TASK REQUIREMENTS – According to the text on First Niagara's pledge to the Northside Leadership Conference, how much is each annual installment, and over how many years will the installments be paid?
#### DOCUMENT TEXT ####
A new $300,000 pledge by First Niagara will allow the Northside Leadership Conference (NSLC), a community development organization, to refurbish a number of Northside properties for commercial and residential use.

The funding was presented as part of the state's Neighborhood Partnership Program, an effort run by the Pennsylvania Department of Community & Economic Development (DCED) to foster community-corporate partnerships through tax credit incentives.

"The Neighborhood Partnership Program is an excellent example of the private sector partnering with community-based organizations to make a difference in the local community. It has been a model to other states throughout the nation," DCED Secretary C. Alan Walker said in a press release.

First Niagrara became the NSLC's fifth corporate partner under the program, joining H.J. Heinz Co., The Pittsburgh Steelers, and others, when it presented its pledge in front of one Northside property set for rehab.

"It's the perfect 'before and after' picture. It's two vacant storefronts, buildings built in the mid-1800s, some of the oldest buildings on the street — historic but quite simple — and really in need of some tender love and care. The project will restore the two retail storefronts and the upstairs spaces will be available as office space or apartments," said Mark Fatla, NSLC executive director.

The First Niagara pledge will support this and similar work through annual installments of $50,000 over a period of six years, the minimum time span allowable under the program. The consistency of the funding, Fatla said, will allow the group to think long term.

"Nonprofits often struggle from year to year finding the resources. Real estate doesn't happen overnight. It takes years to make a project work and having that stable funding base allows you to take that longer-term view," he said.

But Fatla said even with the new and steady funding, the group will have to be very particular about which projects it undertakes.

"It's really the strategic properties that are key to the neighborhoods… We can't do everything, but we take on the key ones that will stimulate neighborhood markets," he said.
#### COLLECTED MATERIAL ####
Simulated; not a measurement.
{"formula": "Ba(PF6)F", "space_group": "P-1", "property": "point defect", "of": {"defect": "Ni on Ba's site"}, "method": {"name": "r²SCAN supercell at one k-point, searched from several starting structures in PBEsol, corrected for its size, and set against HSE06's band edges", "program": "VASP 6.6.1, with our DFT code for the band edges and the permittivity, and pydefect 0.10.1 for the correction", "known_error": "Twenty-nine levels of Ti to Cu, nearly all in tetrahedral semiconductors, were 0.2 eV from measured ones on average, but both in gaps of over 3.5 eV were 0.8 too high; formation energies were 0.5 eV off for Schottky and Frenkel pairs, nearly all in halides, and a like calculation of neutral oxygen vacancies was 0.8 eV off."}, "notes": ["Charges from +2 to −2 were calculated, in a supercell of 90 atoms whose images lie 10.7 Å apart. There, at one mean-value k-point, away from Γ, VASP relaxed 26 defect structures with PBEsol, and then, with r²SCAN, the best at each charge that the defect held. A relaxation stops, often at its first step in the second functional, once it is predicted to gain under 4 meV more in the first or 8 meV in the second, and that gain is counted. One that runs out of steps may have up to 50 meV left. The size correction (after Kumagai and Oba) uses a static permittivity of 6.5 to 7.9 by axis.", "An electron that might trap itself beside it wasn't sought. Only the nearest neighbours are listed, so longer bonds may be left out.", "The remaining notes are on the crystal's structure and ground state.", "The gap of a halide in r²SCAN is typically 25 to 35% too narrow, by our tests."], "caution": "Some of these results are doubtful; see the notes after them.", "values": {"stable_charges": null, "transition_levels": null, "formation_energy_with_fermi_level_at_valence_band_top_eV": null, "formation_energy_with_fermi_level_in_mid_gap_eV": null}, "structure": {"cell": {"a": 4.705, "b": 7.306, "c": 7.516, "alpha": 106.23, "beta": 102.12, "gamma": 90.3}, "sites": [["Ba", "2i", 0.1691, 0.3317, 0.2772], ["P", "2i", 0.3576, 0.1907, 0.7951], ["F", "2i", 0.1096, 0.0691, 0.8459], ["F", "2i", 0.1492, 0.1808, 0.5941], ["F", "2i", 0.2149, 0.386, 0.8942], ["F", "2i", 0.2837, 0.5905, 0.5946], ["F", "2i", 0.3951, 0.6865, 0.2478], ["F", "2i", 0.4367, 0.7954, 0.9973], ["F", "2i", 0.5048, 0.0045, 0.2964]], "relaxed_in": "r²SCAN", "starting_structure": "a guess, made by putting other elements into another crystal's structure, and relaxing or resizing it with learned potentials"}, "ground_state": {"method": "r²SCAN", "program": "our DFT code", "energy_above_hull_meV_per_atom": 0, "magnetic_order": "none"}, "notes_on_the_results": {"notes": ["The band edges are HSE06's, by our DFT code, 8.7 eV apart. Aligned by the mean electrostatic potential, HSE06's valence-band top lies 1.01 eV below r²SCAN's, and its conduction-band bottom 0.45 eV above r²SCAN's, whose gap is 7.22 eV with the supercell's settings. Unless it is said below, a deep level stays put while those edges move, so its depth changes by that edge's shift.", "The defect's levels aren't settled, since at a charge of +2, +1 and −2 a run didn't finish or didn't settle.", "The study goes on without counting those runs of the defect, so none of the numbers below is settled. That leaves no calculated state at a charge of +2 and −2, though one there may be stable. It may lie far lower, so any formation energy below may be far too high, and any charge beyond those that were calculated is a guess. As the Fermi level rises through the gap, the defect's charge goes from +1 to 0, then −1. (+1/0) lies 1.44 eV above the valence-band top and 7.25 eV below the conduction-band bottom. (0/−1) lies 5.80 eV above the valence-band top and 2.88 eV below the conduction-band bottom.", "At a charge of 0, with two unpaired electrons and 91% of the atoms' spin on one Ni, it has 5 F at 1.86 to 3.06 Å, where Ba had 9 F at 2.52 to 3.06 Å (of which 4 F are now 3.40 to 4.04 Å away), and lies 1.0 Å off the site, and one F atom has moved 0.8 Å towards the defect's site. At a charge of −1, with one unpaired electron and 95% of the atoms' spin on one Ni, it has 5 F at 1.99 to 2.83 Å, where Ba had 9 F at 2.52 to 3.06 Å (of which 4 F are now 3.25 to 3.83 Å away), and lies 0.9 Å off the site. At a charge of +1, with three unpaired electrons and 73% of the atoms' spin on one Ni, it has 5 F at 1.71 to 2.85 Å, where Ba had 9 F at 2.52 to 3.06 Å (of which 4 F are now 3.28 to 4.22 Å away), and lies 1.1 Å off the site, and one F atom has moved 2.2 Å towards the defect's site.", "Formation energy, not settled: 0.92 eV with the Fermi level in mid-gap (−0.52 eV at the valence-band top and −1.96 eV at the conduction-band bottom), under the conditions of growth that favour the defect most, with chemical potentials, counted from the elements at 0 K, of −4.49 eV for Ni and −10.90 eV for Ba, in equilibrium with solid Ba(PF₆)₂ (structure by analogy) and solid NiF₂ from the Materials Project. Where the energy is below zero, the defect would form until it had moved the Fermi level.", "At a charge of −1 the defect can capture a hole from the valence-band top, which frees 5.80 eV. Its luminescence isn't settled, since its levels aren't, so these numbers are only for information. The atoms then move, by 5.6 amu^½ Å in mass-weighted distance, and give 1.40 eV to phonons, so the emission peaks at 4.40 eV. Of that relaxation, 0.62 eV is the correction for the cell's size, mostly for the ions' polarisation beyond it. The motion and its forces are only those within the cell. By the forces that set off that motion, the phonons' mean energy is 51 meV, and so the Huang–Rhys factor is 28. That makes the band 0.63 eV wide at half its height in the cold, and 0.72 eV at 300 K. The two states' parabolas cross 3.4 eV up, which is the classical barrier to capture without light. Any error in HSE06's gap passes into these energies.", "At a charge of +2, +1, 0 and −2 at least one starting structure didn't settle, or rearranged the whole cell, and is left out. Where Ni has a partly filled d or f shell, its levels are less sure, since r²SCAN misplaces such a shell."]}, "run_times": {"this_property": ["Our DFT code, r²SCAN single point (18 atoms, 45 k-points): 16 s on 4 vCPUs (Intel Xeon).", "Our DFT code, HSE06 single point (18 atoms, 24 k-points): 69 s on 16 vCPUs (Intel Xeon).", "Our DFT code, r²SCAN single point with band energies (18 atoms, 96 k-points, bands at 4 k-points): 17 s on 16 vCPUs (Intel Xeon).", "Our DFT code, r²SCAN DFPT Γ-point phonons, permittivity and Born charges with their ground state (18 atoms, 45 k-points, further k-points of its own for the field's response): 32 s on 16 vCPUs (AMD EPYC).", "pydefect, finite-size charge corrections, 9 runs: 2 to 4 s each on 4 vCPUs (AMD EPYC), summing to 24 s.", "Its runs, timed or not, include those on the perfect crystal, and any on an element, but not those behind its hull of competing phases."]}}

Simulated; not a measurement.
{"formula": "MnFeCl4", "space_group": "C2/m", "property": "refractive index and optical absorption", "method": {"name": "r²SCAN+U+rVV10 by independent particles, moved to HSE06's gap, without excitons, local fields, phonons or spin–orbit coupling", "program": "dft", "known_error": "We have no test on magnets, and in our tests on 54 other crystals with direct gaps over 1.2 eV, it missed the refractive index measured below the gap by 3% on average."}, "notes": ["In a magnet one shift for all transitions is crude, and those within an ion's own shell, which colour many such crystals, are missing. Local fields would lower the index and the absorption most for light polarised perpendicular to its layers. In our tests on four layered semiconductors, that index less the one within the layers was 0.2 to 0.6 too high, so a large birefringence may be half the real one, and a small one many times too small or of the wrong sign.", "The onsets share the error of HSE06's gap. In our tests on 44 magnetic insulators of 3d metals, HSE06 missed the measured gap, mostly an edge of absorption, by 0.7 eV on average, and was usually too wide.", "Coordinates of k are in the reciprocal axes of the conventional cell.", "The remaining notes are on the crystal's structure and ground state.", "In our tests on five chlorides and bromides, the gap in r²SCAN with a U was up to 1.5 eV too narrow.", "r²SCAN+U+rVV10 can choose the wrong magnetic order, or give one to a crystal that really has none.", "With a U, an order of the d orbitals can distort a crystal far more than it really does."], "caution": "The crystal's structure or ground state is in some doubt; see the notes after the results.", "values": {"refractive_index_at_long_wavelengths": 1.86, "electronic_permittivity": 3.44, "refractive_index_at_589_nm": 1.89, "refractive_index_at_589_nm_by_polarisation": {"perpendicular to the ab plane": 1.85, "along a": 1.91, "along b": 1.92}, "birefringence_at_long_wavelengths": 0.064, "birefringence_at_589_nm": 0.071, "abbe_number": 35, "onset_of_direct_absorption_at_1_per_μm_eV": 3.82, "onset_above_band_gap_eV": 0.57, "onset_of_direct_absorption_at_10_per_μm_eV": 5.66, "direct_absorption_at_589_nm_per_μm": 0, "efficiency_of_an_ideal_solar_cell_0.5_μm_thick_by_direct_absorption_percent": 0.5}, "structure": {"cell": {"a": 6.341, "b": 3.613, "c": 11.812, "beta": 100.31}, "sites": [["Mn", "2a", 0, 0, 0], ["Fe", "2d", 0, 0.5, 0.5], ["Cl", "4i", 0.1265, 0, 0.3831], ["Cl", "4i", 0.2921, 0, 0.8782]], "relaxed_in": "r²SCAN+U+rVV10 (U = 1.7 eV on Mn and 2.5 eV on Fe)", "starting_structure": "a calculated one, made by putting other elements into a structure from the Materials Project or the Crystallography Open Database and relaxing it with the learned potential PET-OMat"}, "ground_state": {"method": "r²SCAN+U+rVV10", "program": "dft", "energy_above_hull_meV_per_atom": 3, "magnetic_order": "ferrimagnetic", "kind_of_order_is_decided_in_this_method": false}, "notes_on_the_results": {"notes": ["Every transition is moved up by 0.59 eV, which makes the least direct gap 3.30 eV, as in HSE06. The band gap in HSE06 is 3.25 eV, and without phonons nothing is absorbed between the two.", "The transition across r²SCAN+U+rVV10's least direct gap, at the zone-boundary point k = (1, 0, 0), is forbidden or nearly so: its Kane energy 2|p|²/m is under 0.01 eV. No transition at that point up to 3.0 eV higher has a mean Kane energy of 1 eV.", "Direct absorption that is under 1 per μm, but can still matter in a thick piece, begins at the least direct gap of 3.30 eV.", "Some polarisation reaches 1 per μm at 3.81 eV, and each has done so by 4.30 eV. But they don't all reach it at once until 4.46 eV.", "Up to 10 eV, the mean ε₂, smoothed by 0.1 eV, has a peak of 5.0 at 8.7 eV.", "The remaining notes are on the crystal's structure and ground state.", "The crystal's structure is within 0.1 Å of space group R-3m.", "The crystal's relaxation began in space group R-3m with 6 atoms in the primitive cell, and didn't keep that symmetry.", "The magnetic order is undecided, since the lowest states are too close to rank with confidence."]}, "run_times": {"this_property": ["HSE06 single point with band energies (6 atoms, 60 k-points, bands at 5 k-points, spin-polarised): 26 s on 16 vCPUs (AMD EPYC).", "r²SCAN+U+rVV10 single point with independent-particle optics (6 atoms, 288 k-points, 144-point k-mesh for the optics, 66 bands, k·p interpolation between the k-points, spin-polarised): 17 s on 16 vCPUs (AMD EPYC).", "r²SCAN+U+rVV10 single point with independent-particle optics (6 atoms, 288 k-points, 1 k-point for the optics, 23 empty bands, spin-polarised): 38 s on 16 vCPUs (AMD EPYC).", "Together these used 22 vCPU-minutes."]}}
####
PROBLEM SOLUTION – $50,000 over a period of six years